• What to do:
(1) List every person mentioned by name in the Gaza news text.
(2) According to the Gaza news text, on what day was Israeli Prime Minister Benjamin Netanyahu given truce proposals at a meeting in Tel Aviv?

• Source text:
There were signs of renewed efforts for a Gaza ceasefire on Friday as the death toll continued to climb after Israel shelled a UN shelter killing 15 Palestinians.
Israel's secretive security cabinet was expected to meet later in the day to discuss truce proposals passed to Israeli Prime Minister Benjamin Netanyahu by US Secretary of State John Kerry at a meeting in Tel Aviv on Wednesday, Israeli media said.
Those reports came after an Israeli shell slammed into a UN facility sheltering displaced Gazans on Thursday, prompting UN chief Ban Ki-Moon to say he was "appalled" at the incident which "underscores the imperative for the killing to stop -- and to stop now".
Fresh Israeli fire early Friday pushed the overall Palestinian death toll in Gaza to over 800 Palestinian emergency services spokesman Ashraf al-Qudra said.
He said that an air strike on a house in the southern Gaza town of Deir-el-Balah killed a woman of 26 and another aged 23 who was pregnant, as Israel pressed on with its 18-day campaign to stamp out Gaza rocket fire.
The baby was saved, he said.
Two other people wounded earlier in shelling of the southern city of Khan Yunis, died of their injuries, Qudra said, bringing the total number of Gazans killed in the Israeli campaign to 804.
Thursday's strike hit a UN school sheltering some of the 100,000 Palestinians driven from their homes in search of a safe haven after weeks of deadly fighting between Israeli troops and Hamas militants.
The shell crashed down in the middle of the courtyard where people were camped, leaving the ground covered in bloodstains.
Gaza's emergency services said at least 15 people were killed and more than 200 wounded.

• Extracted material:
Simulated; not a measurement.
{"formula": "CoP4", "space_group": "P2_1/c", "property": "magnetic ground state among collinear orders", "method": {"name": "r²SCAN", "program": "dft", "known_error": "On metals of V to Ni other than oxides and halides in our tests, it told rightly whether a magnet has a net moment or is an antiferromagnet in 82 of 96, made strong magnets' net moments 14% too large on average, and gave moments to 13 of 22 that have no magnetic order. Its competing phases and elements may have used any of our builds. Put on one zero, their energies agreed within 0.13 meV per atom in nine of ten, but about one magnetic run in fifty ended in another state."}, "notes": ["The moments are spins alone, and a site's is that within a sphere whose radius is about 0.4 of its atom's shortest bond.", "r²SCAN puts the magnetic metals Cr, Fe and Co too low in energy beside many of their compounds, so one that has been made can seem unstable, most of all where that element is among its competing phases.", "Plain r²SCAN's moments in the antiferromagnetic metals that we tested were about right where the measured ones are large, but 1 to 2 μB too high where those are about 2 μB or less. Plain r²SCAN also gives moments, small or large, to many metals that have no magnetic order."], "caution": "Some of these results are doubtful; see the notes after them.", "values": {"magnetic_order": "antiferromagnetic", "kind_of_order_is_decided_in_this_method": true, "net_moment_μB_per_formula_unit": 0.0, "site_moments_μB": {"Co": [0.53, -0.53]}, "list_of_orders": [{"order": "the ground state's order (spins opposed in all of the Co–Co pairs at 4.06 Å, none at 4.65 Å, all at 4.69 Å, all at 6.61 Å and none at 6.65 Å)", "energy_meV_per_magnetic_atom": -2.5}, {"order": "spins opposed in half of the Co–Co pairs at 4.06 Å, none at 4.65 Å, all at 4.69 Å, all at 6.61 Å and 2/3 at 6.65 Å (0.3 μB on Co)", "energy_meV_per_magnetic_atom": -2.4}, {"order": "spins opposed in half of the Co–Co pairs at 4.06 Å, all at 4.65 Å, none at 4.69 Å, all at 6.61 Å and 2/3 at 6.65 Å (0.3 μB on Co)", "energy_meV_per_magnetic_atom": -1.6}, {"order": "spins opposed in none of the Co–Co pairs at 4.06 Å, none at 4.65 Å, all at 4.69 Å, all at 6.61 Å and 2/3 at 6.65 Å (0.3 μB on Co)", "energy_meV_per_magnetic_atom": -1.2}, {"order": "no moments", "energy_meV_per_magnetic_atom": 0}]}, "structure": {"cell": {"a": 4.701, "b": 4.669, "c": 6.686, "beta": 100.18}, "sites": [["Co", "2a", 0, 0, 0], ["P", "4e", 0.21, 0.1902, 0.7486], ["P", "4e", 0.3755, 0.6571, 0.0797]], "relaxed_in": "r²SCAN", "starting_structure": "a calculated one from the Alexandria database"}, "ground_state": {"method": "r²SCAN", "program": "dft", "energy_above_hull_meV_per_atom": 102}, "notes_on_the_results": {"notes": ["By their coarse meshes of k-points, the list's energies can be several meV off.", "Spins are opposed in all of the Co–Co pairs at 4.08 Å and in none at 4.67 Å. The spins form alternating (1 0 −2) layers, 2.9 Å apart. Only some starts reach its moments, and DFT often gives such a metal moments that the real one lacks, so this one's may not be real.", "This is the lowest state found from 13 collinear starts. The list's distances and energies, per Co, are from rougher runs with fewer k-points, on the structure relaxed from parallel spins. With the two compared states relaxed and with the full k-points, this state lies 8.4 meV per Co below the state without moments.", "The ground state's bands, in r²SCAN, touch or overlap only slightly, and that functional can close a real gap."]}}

==

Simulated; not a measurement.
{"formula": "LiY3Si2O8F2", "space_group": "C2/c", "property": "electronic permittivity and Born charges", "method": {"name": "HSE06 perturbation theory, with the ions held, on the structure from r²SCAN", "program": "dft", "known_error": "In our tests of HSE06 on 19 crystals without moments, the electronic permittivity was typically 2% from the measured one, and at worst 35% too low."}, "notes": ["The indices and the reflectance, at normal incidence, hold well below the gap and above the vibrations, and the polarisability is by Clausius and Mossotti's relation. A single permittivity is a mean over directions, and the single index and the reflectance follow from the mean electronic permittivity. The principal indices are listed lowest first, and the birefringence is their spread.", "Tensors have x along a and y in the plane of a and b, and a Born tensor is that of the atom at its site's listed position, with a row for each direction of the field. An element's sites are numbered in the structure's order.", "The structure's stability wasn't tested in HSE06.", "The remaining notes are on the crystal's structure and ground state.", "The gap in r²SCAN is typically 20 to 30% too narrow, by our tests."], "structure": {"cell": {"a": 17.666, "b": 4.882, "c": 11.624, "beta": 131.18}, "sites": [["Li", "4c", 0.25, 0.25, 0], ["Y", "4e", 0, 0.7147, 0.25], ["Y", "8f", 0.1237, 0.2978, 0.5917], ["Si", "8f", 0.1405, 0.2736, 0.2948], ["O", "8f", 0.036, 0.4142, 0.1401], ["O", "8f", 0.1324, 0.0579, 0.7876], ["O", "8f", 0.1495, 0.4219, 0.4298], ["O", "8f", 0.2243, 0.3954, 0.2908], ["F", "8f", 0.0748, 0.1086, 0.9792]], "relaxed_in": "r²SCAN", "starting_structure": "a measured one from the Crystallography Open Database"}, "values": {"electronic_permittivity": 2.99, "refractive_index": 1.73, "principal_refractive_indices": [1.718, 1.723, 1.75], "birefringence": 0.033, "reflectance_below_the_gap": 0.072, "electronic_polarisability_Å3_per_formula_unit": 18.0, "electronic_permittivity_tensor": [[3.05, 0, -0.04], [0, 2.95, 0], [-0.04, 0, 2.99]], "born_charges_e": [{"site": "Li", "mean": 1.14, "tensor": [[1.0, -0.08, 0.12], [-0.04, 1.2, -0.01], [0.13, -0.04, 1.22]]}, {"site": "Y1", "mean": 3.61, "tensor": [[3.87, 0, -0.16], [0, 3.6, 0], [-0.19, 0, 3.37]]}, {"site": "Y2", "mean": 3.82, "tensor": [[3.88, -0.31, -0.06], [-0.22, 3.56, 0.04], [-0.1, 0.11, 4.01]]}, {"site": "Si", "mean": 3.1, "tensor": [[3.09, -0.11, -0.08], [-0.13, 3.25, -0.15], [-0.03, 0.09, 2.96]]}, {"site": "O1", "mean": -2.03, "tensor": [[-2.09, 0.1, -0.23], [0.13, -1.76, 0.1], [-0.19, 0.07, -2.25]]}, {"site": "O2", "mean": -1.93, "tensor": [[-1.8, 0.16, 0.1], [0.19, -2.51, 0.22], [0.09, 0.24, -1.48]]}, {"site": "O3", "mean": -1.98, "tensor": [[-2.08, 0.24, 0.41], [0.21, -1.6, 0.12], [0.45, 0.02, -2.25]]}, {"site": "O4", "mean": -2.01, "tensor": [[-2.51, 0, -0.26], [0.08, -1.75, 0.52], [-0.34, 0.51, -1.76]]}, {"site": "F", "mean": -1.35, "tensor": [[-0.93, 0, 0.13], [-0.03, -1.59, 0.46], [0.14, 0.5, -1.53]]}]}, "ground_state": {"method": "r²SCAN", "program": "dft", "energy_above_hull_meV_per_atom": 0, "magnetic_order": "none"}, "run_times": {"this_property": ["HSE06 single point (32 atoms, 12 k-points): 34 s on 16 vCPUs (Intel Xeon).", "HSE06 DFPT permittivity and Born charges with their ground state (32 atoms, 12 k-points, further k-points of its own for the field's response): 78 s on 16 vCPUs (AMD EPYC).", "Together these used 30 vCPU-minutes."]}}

--

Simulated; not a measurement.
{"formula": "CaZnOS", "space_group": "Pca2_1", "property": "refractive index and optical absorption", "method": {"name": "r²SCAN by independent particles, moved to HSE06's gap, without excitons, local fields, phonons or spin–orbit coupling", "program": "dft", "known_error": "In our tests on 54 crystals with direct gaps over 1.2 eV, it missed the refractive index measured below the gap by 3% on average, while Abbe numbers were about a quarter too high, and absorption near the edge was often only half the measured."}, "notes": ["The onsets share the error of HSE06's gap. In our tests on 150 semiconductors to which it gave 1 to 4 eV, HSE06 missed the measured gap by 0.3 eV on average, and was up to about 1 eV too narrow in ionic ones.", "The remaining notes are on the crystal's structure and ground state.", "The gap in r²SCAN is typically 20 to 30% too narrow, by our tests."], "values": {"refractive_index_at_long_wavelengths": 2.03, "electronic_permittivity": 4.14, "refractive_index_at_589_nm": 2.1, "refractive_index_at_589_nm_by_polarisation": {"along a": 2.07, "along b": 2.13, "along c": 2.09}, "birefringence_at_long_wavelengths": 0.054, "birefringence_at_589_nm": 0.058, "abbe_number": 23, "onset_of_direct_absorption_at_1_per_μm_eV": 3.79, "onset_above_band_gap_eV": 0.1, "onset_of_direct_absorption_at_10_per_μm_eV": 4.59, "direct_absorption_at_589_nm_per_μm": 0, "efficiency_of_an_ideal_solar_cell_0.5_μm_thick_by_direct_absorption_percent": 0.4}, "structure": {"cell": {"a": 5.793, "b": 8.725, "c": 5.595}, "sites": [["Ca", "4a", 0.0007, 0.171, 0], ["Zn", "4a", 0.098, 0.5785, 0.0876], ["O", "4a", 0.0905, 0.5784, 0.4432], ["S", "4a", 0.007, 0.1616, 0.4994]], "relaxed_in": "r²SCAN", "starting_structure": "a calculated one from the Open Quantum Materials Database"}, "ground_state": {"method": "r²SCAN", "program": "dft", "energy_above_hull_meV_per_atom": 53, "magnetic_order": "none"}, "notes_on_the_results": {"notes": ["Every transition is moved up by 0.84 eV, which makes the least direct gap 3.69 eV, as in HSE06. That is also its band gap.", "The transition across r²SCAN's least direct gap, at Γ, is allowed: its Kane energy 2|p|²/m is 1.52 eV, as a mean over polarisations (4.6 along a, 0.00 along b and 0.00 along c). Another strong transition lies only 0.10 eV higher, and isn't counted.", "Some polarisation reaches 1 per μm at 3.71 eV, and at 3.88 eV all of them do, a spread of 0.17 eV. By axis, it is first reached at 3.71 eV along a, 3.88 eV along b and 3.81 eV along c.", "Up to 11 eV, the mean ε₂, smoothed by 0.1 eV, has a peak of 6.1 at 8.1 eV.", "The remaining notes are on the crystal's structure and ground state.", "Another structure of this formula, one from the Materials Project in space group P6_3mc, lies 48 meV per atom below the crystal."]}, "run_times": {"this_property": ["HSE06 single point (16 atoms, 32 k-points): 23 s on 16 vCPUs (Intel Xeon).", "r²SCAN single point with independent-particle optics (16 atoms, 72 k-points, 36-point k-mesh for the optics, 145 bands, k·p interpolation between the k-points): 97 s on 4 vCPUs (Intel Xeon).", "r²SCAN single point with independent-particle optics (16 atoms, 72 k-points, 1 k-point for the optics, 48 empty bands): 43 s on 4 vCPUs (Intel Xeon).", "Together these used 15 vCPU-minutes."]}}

• Results by task:
(1) Benjamin Netanyahu, John Kerry, Ban Ki-Moon and Ashraf al-Qudra.

(2) He was given them on Wednesday.